Impossible beauty. Impossible rock shaped and forged in patterns no human sculptor could conceive. Words fail the awe of standing among these giant masiffs of rock and sky, the land of snow and ice, lakes and forests, waterfalls and lagoons of torquoise blue. A kingdom of condors and puma, the guanaco and ostrich, and flamingo and fox. Opposing extremes twisting and pulling, stretching and shaping a landscape where words are yet to be defined to describe a place of such uncomparable strength and draw.

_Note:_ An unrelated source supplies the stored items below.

Monoclinic Cu3AgCd2Si2Se4Te4 from first principles

This crystal was modelled from Cu2CdSiS2Te2 (Fmm2) by replacing 25% of the Cu by Ag in an ordered pattern, then replacing S by Se.

r2SCAN: meta-GGA DFT (VASP), gave the structure
HSE06: hybrid DFT (VASP), at the r2SCAN geometry
PBEsol: plane-wave DFT (VASP), relaxed for itself

Computing times, on virtual CPUs of a shared Intel Xeon server
Method | k-points | One run
r2SCAN (VASP) | 4×4×3 | not given
r2SCAN (GPAW) | 4×4×3 | 49 min on 8 CPUs
PBEsol (VASP) | 4×4×3 | not given
r2SCAN+D4 (VASP) | 4×4×3 | not given
TASK (GPAW) | 4×4×3 | 5.4 min on 6 CPUs
HSE06 (VASP) | 2×2×2 | not given
HSE12s (VASP) | 2×2×2 | not given
One run is the wall time to compute the 16-atom cell from scratch, at fixed geometry with those k-points, plus any analysis of its bands, orbitals and charges, which differs between methods.

Spin-orbit coupling is left out of the properties listed below, though the crystal holds Te.

Monoclinic, C2 (No. 5), with a = 8.556 Å, b = 11.475 Å, c = 8.458 Å, β = 90.5°
Si 4c (0.245, 0.9678, 0.255)
Se 4c (0.233, 0.8523, 0.031), 4c (0.250, 0.3422, 0.528)
Ag 2a (0, 0.2432, 0)
Cu 2b (0, 0.7360, 1/2), 2a (0, 0.7325, 0), 2b (0, 0.2426, 1/2)
Cd 4c (0.246, 0.4680, 0.252)
Te 4c (0.018, 0.1054, 0.263), 4c (0.476, 0.1080, 0.251)

Cd has 2 Se at 2.75 and 2 Te at 2.81 to 2.82 Å; Si has 2 Se at 2.31 to 2.33 and 2 Te at 2.51 to 2.55 Å; Cu has 2 Se at 2.43 to 2.47 and 2 Te at 2.55 to 2.58 Å.

Band gap (eV): r2SCAN gives 0.52, HSE06 gives 1.08, PBEsol gives 0.15
Formation energy (eV/atom): r2SCAN gives −0.325, PBEsol gives −0.221
Volume per atom (Å³): r2SCAN gives 25.95, PBEsol gives 25.34
Harmonic-mean electron mass (m_e): r2SCAN gives 0.099
Harmonic-mean hole mass (m_e): r2SCAN gives 0.28

In r2SCAN the gap is direct; the valence edge is mainly Te p and Cu d.

At 0 K, the machine-learned potential MACE-MPA-0 finds no imaginary vibration at the zone centre.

Like Lucy coming through the cloak room into a magical world, impossible was the only word I could muster. I stared heavenward at six condors circling in the skies above, looked north to the horns and towers of Torres del Paine reflected in glacier clear waters, looked down at the straw covered grass blowing in the winds, to the south a river meandering in the plain, and behind through the scented green forests and knew this was God’s palette. Though a painter could capture one view at a time and give their best rendering of that one vista, not one could capture the all encompassing dimensions and th need to look all directions at once, the sharp clear cold air refreshing the lungs, and chilling the hand and cheek, the utter freshness of the purest breath, the sounds of water flowing, grasses blowing, and leaves rustling. These are the aspects the armchair traveler never knows, the sheer wonder and joy, and madness of such incredible fragments of being. When one stands alone in the midst of it all, in a mind stopped by the magnitude and can only form the word Impossible.
Such was my experience that first day in the Parque Nacional de Torres del Paine. I was in a group of 9. Four Germans, 3 brazilians, an Irish girl and myself. We were all in transit on the tourist trail , straight off the Navimag ferry and hitting the next must see on the list.